■ TASK BRIEF
Report how many lines in the data below hold the string "Bulk". Nothing else should appear in the answer.

Source data

****

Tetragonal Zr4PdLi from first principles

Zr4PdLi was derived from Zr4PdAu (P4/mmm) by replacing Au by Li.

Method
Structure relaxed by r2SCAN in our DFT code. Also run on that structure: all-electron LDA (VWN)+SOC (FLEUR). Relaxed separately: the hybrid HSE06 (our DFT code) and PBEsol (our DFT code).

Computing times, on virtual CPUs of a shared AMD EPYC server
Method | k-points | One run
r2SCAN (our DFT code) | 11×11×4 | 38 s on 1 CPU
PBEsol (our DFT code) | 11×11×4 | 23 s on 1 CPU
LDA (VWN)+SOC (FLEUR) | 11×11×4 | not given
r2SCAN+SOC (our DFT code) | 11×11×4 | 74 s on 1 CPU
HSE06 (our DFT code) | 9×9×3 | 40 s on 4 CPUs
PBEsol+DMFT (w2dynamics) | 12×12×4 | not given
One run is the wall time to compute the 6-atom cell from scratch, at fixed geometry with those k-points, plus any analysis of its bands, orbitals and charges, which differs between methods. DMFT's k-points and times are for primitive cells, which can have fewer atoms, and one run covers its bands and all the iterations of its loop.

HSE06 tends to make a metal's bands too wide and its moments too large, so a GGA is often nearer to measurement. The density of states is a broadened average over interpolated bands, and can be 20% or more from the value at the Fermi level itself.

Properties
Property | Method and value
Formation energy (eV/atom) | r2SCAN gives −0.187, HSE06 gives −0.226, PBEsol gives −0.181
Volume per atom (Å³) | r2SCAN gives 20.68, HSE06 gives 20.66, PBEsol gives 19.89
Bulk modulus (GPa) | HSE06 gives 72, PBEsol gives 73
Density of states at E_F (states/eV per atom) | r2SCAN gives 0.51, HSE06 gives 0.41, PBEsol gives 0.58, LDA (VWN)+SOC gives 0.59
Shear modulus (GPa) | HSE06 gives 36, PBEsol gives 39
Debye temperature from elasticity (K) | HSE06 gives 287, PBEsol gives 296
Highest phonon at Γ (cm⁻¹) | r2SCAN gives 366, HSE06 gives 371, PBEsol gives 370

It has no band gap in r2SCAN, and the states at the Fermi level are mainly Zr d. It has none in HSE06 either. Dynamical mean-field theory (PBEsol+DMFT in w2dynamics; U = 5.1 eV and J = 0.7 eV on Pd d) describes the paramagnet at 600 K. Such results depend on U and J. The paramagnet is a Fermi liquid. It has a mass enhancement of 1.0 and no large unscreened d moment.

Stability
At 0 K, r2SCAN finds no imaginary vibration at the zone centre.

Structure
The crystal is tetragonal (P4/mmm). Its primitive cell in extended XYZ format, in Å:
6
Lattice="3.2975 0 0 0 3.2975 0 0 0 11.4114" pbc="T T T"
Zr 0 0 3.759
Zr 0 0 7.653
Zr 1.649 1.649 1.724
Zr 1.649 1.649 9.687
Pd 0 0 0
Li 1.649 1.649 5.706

****

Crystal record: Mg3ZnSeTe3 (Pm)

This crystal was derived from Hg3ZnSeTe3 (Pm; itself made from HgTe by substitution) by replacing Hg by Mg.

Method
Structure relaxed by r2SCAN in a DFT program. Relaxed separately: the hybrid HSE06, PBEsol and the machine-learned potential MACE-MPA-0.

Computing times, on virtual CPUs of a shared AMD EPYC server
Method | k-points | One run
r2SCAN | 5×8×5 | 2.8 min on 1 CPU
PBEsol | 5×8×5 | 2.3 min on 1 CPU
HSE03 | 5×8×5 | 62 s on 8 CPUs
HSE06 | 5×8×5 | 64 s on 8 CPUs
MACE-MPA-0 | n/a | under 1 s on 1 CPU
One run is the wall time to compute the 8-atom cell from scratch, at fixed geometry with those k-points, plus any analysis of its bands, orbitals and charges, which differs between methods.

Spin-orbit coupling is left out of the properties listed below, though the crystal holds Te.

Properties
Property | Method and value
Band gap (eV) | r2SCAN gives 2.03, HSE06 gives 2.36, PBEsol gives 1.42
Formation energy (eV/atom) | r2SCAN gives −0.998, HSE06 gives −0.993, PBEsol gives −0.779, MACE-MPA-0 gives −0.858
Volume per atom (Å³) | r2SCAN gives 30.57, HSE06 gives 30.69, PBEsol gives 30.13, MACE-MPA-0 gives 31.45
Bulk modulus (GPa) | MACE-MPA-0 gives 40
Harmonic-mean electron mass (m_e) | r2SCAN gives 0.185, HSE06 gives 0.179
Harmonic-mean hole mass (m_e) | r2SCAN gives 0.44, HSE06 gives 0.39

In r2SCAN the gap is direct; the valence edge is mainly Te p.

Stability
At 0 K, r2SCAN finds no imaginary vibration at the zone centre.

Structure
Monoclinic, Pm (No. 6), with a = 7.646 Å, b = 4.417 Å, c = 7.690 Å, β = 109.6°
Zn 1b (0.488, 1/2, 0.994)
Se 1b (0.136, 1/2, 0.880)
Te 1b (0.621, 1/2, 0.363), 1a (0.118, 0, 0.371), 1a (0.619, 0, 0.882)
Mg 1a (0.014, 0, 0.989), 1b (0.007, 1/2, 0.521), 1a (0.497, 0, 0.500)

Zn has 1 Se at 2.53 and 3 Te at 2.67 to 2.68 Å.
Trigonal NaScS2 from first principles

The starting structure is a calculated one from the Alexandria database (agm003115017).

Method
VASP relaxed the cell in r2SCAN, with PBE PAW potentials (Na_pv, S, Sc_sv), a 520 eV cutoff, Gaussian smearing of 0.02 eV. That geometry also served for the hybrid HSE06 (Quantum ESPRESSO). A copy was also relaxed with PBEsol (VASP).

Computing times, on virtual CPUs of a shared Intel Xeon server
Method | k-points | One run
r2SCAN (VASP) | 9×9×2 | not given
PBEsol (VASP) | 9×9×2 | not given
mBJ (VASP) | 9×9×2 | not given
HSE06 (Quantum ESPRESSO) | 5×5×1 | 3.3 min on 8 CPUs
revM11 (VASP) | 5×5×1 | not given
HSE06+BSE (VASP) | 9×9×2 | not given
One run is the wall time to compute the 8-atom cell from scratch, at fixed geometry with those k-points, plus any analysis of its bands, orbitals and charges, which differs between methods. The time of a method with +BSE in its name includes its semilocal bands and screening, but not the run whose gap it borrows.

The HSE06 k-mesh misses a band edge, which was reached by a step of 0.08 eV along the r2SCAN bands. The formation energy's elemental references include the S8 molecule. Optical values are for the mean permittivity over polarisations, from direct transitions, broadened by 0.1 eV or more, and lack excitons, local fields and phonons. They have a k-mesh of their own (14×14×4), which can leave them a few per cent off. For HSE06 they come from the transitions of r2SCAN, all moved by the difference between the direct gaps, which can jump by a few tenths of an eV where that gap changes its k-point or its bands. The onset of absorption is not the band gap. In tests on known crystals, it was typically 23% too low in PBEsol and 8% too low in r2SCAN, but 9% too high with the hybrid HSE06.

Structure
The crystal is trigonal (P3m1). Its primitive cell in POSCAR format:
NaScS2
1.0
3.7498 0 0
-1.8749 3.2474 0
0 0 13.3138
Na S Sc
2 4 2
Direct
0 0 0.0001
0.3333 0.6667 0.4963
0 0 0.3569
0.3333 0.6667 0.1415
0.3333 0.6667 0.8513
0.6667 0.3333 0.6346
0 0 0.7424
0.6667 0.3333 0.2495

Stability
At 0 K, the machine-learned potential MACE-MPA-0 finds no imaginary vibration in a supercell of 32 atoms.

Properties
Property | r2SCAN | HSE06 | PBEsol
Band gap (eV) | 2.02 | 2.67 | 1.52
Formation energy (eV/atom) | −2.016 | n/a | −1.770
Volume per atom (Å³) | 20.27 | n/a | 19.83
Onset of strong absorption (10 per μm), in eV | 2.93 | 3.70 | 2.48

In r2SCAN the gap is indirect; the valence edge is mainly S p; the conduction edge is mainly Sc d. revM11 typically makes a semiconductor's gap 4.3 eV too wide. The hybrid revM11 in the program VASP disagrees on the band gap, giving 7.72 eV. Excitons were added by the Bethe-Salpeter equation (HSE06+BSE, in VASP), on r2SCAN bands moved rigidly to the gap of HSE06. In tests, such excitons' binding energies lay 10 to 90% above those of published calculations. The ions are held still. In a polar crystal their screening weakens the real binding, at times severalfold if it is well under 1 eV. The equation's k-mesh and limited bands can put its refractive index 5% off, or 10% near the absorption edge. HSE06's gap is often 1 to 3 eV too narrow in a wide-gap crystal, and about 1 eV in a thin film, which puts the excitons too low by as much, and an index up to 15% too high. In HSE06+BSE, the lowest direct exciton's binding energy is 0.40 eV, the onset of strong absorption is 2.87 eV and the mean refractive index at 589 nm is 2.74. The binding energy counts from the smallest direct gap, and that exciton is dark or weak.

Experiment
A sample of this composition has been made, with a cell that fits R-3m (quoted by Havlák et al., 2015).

****

■ ANSWER TO THIS EXERCISE
2